The council argued that, properly applying the law, the evidence did not support a finding of negligence against it. No act or omission of Norfolk could be said to be causative of the injury to Ms Durrant, whether directly or indirectly.
In addition to the failure to make findings on causation the local authority said the Recorder also made two unsustainable factual findings namely:
a. That there were other relevant incidents or concerns at the time that were not recorded or reported, and this resulted in
b. A failure to provide an overall risk assessment
The respondent accepted that no actual finding of causation was made by the judge but invited the High Court to infer from the judge's reasoning read as a whole that that was what the judge must have found.
Norfolk said the judge's reasoning could not stand and invited the High Court to analyse the materials set out by the judge for itself and reach what it argued was the inevitable conclusion that the claimant's case must fail.

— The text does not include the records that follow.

DFT results

Q: What does DFT (r2SCAN) give for HfCrIn5 (space group P4/mmm)?
A: The elastic shear modulus is 26.7 GPa, the Young's modulus is 71.2 GPa, the Poisson ratio (ν) is 0.33, the crystal density is 8.56 g/cm³, the bulk modulus −V(∂P/∂V) is 69.6 GPa and the universal elastic anisotropy (AU) is 1.0.

Task: estimate the DFT (r2SCAN) result for Sr3IrO6 (space group P21/c).
Answer: Ir spin moment magnitude (with SOC) 1.13 Bohr magnetons and O spin moment magnitude (with SOC) 0.15 Bohr magnetons

Task: estimate the DFT (r2SCAN) result for LaPt2CuGa2 (space group Cmmm).
Answer: mean net atomic charge of La from Bader analysis 1.63 e, mean net atomic charge of Pt from Bader analysis -1.11 e, mean net atomic charge of Cu from Bader analysis -0.11 e and mean net atomic charge of Ga from Bader analysis 0.35 e

Task: estimate the DFT (r2SCAN) result for Cu4Ag3 (space group I4/mmm).
Answer: n(Cu 3d) per atom summed over filled states 9.8, centroid of the occupied Cu 3d PDOS (EF = 0) -2.87 eV, n(Ag 4d) per atom summed over filled states 9.9 and centroid of the occupied Ag 4d PDOS (EF = 0) -4.93 eV

Task: estimate the DFT (r2SCAN) result for SrCd2P2 (space group P-3m1).
Answer: Cd–P nearest-neighbor distance 2.64 Å and Sr–P nearest-neighbor distance 3.13 Å

Task: estimate the DFT (r2SCAN) result for Sr3AuGe3 (space group C2/m).
Answer: mean net atomic charge of Sr from Bader analysis 1.36 e, mean net atomic charge of Au from Bader analysis -1.05 e and mean net atomic charge of Ge from Bader analysis -1.01 e

Task: estimate the hybrid DFT (HSE06) result for Li2V(CO3)(PO4) (space group P21).
Answer: computed VBM–CBM gap 3.4 eV

Q: What does DFT (r2SCAN) give for Au3Zn7 (space group C2/m)?
A: The C11 is 166 GPa, the C12 is 98.9 GPa, the C13 is 90.8 GPa, the C22 is 144 GPa, the C23 is 105 GPa and the C33 is 151 GPa.

In experiments on CuF2 (monoclinic distorted rutile, P21/c), the ordered moment is 0.75 μB (for Cu, neutron powder diffraction).
Q: What does hybrid DFT (HSE06) give for CuF2 (space group C2/m)?
A: The largest absolute integrated magnetization in any Cu atomic sphere is 0.83 Bohr magnetons.

Task: estimate the DFT (r2SCAN) result for Sr2Pt4P3 (space group I-4m2).
Answer: n(Pt 5d) per atom summed over filled states 9.0, centroid of the occupied Pt 5d PDOS (EF = 0) -3.54 eV, n(P 3p) per atom summed over filled states 3.8 and centroid of the occupied P 3p PDOS (EF = 0) -4.45 eV

Q: What does r²SCAN+U+rVV10 give for CsNaWBr6 (space group P-31c)?
A: The modulus of the bromine nuclear quadrupole coupling e²Qq/h is 216 MHz and the position of the highest-frequency peak in the bromine NQR spectrum is 109 MHz.

Task: estimate the DFT (r2SCAN) result for Ca4RuO6 (space group R-3c).
Answer: ΔE to next VB (same spin) 0.72 eV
Simulation summary

Task: estimate the HSE06 result for lead scandium tantalate (Pb2ScTaO6) (No. 123).
Answer: heat of formation -2.41 eV atom⁻¹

hcp Cu(11-20) surface, thickness t = 3.8 Å by PBEsol => workfunction 4.24 eV [experiment: Cu (Fm-3m): work function = 4.48 eV (approximate, photoelectric threshold)]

With PET-MAD-S 1.6 (machine-learned potential), we obtain for BaAsF [Cmcm] (+1% biaxial strain in the (001) plane) a mean atomic volume of 24.2 Å³/atom.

The respondent claimant was also content for the High Court to reach its own conclusions on causation, and, if it were to accede to the appellant's submissions, Ms Durrant did not ask for a retrial.
Mrs Justice Rogers had held the defendant liable but found contributory negligence of 40% on the part of the claimant.
Mrs Justice Foster allowed Norfolk’s appeal.
The council had argued that it was difficult to discern the Recorder’s reasoning, her analysis of the chronology of events, and her conclusions as to whether failures were culpable and caused the loss complained of. “I regret that I am constrained to agree,” the High Court judge said.
She added that, “regrettably”, she could not “find cogent reasoning or a conclusion as to causation”.
Mrs Justice Foster said she had come “to the clear conclusion” it was impossible logically to spell out a finding that any of the failures found were breaches of Norfolk's obligations to Ms Durrant or that such caused the damage whether directly or indirectly suffered by the claimant.
“Furthermore, assessing the facts as they emerge from the judgment, I have formed the clear view that even were a coherent finding of negligence discoverable, it would be a conclusion that was not supportable on the evidence.”
She added: “In my judgement, the Judge did not address her mind to the requirement for such faults and problems as she found in the school's systems as operated to be causative of the loss, even if indirectly.” (judge's emphasis)
In the circumstances the judge did not need formally to decide whether the Recorder’s two findings of fact were unsustainable. However, were it necessary to do so, she would have quashed those findings.